From   "Nick Cox" <n.j.cox@durham.ac.uk>
To   <statalist@hsphsun2.harvard.edu>
Subject   RE: st: RE: mlogit and IV? polychotomous logistic model and endogenous explanatory variable
Date   Mon, 13 Sep 2004 19:16:54 +0100

The OED works on descriptive, not prescriptive, principles, 
so does not even purport to judge on correctness. 

Nick 
n.j.cox@durham.ac.uk 

Marcello Pagano
 
> If it is good enough for the Oxford English Dictionary,
> it is good enough for me:
> 
> Divided, or involving division, into many
> (or more than two) parts, sections, groups, or branches:
> = POLYTOMOUS 
> <http://dictionary.oed.com.ezp2.harvard.edu/cgi/crossref?query
> _type=word&queryword=polychotomous&edition=2e&first=1&max_to_s
> how=10&single=1&sort_type=alpha&xrefed=OED&xrefword=polytomous>. 
> So polychotomy, division into more than two
> parts or groups, as in classification: = POLYTOMY 
> <http://dictionary.oed.com.ezp2.harvard.edu/cgi/crossref?query
> _type=word&queryword=polychotomous&edition=2e&first=1&max_to_s
> how=10&single=1&sort_type=alpha&xrefed=OED&xrefword=polytomy>.
> 
> *1858* MAYNE 
> <http://dictionary.oed.com.ezp2.harvard.edu/help/bib/oed2-m2.h
> tml#mayne> 
> /Expos. Lex./, /Polychotomus/, applied to a body that is
> divided into numerous articulations..: polychotomous. *
> 1887* /Amer.

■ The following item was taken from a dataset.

Learned estimates of DFT results for real and hypothetical materials:

[ML-r²SCAN+rVV10 with HSE06 band edges] film of cubic NaCl(110) on cubic CdSe(110): ΔEv (NaCl relative to CdSe) = -2.49 eV
[ML-r²SCAN] Ba₂PtSe (space group R-3m): ion-clamped dielectric constant = 7.17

Naturalist/ Oct. 915 Polychotomy is probably never more
> than provisional, and all classification will eventually be 
> dichotomous.
> 
> So until we eventually reach the dichotomy where some of us
> are right and some of us are wrong, let's allow polychotomous.
> 
> m.p.
> 
> Nick Cox wrote:
> 
> >My only advice is marginal to your main question.
> >
> >The term "polychotomous", although common in the 
> >literature, is malformed and based on a misparsing 
> >of the word "dichotomous", whose elements 
> >are "dicho" and "tomous". The term "polytomous", 
> >also common in the literature, is more nearly correct.  
> >
> >Help stamp out this linguistic monstrosity! 
> >
> >Nick 
> >n.j.cox@durham.ac.uk 
> >
> >N.B. this is a different kind of argument from 
> >those in favour of "heteroskedasticity" rather than 
> >"heteroscedasticity". In the latter case, there are 
> >plenty of precedents for rendering the Greek letter
> >kappa into the English letter c, so one could be 
> >sceptical about that argument. 
> >
> >"polychotomous" just got into the literature because someone 
> >didn't understand the etymology of "dichotomy" and other people 
> >copied that mistake. It's still wrong.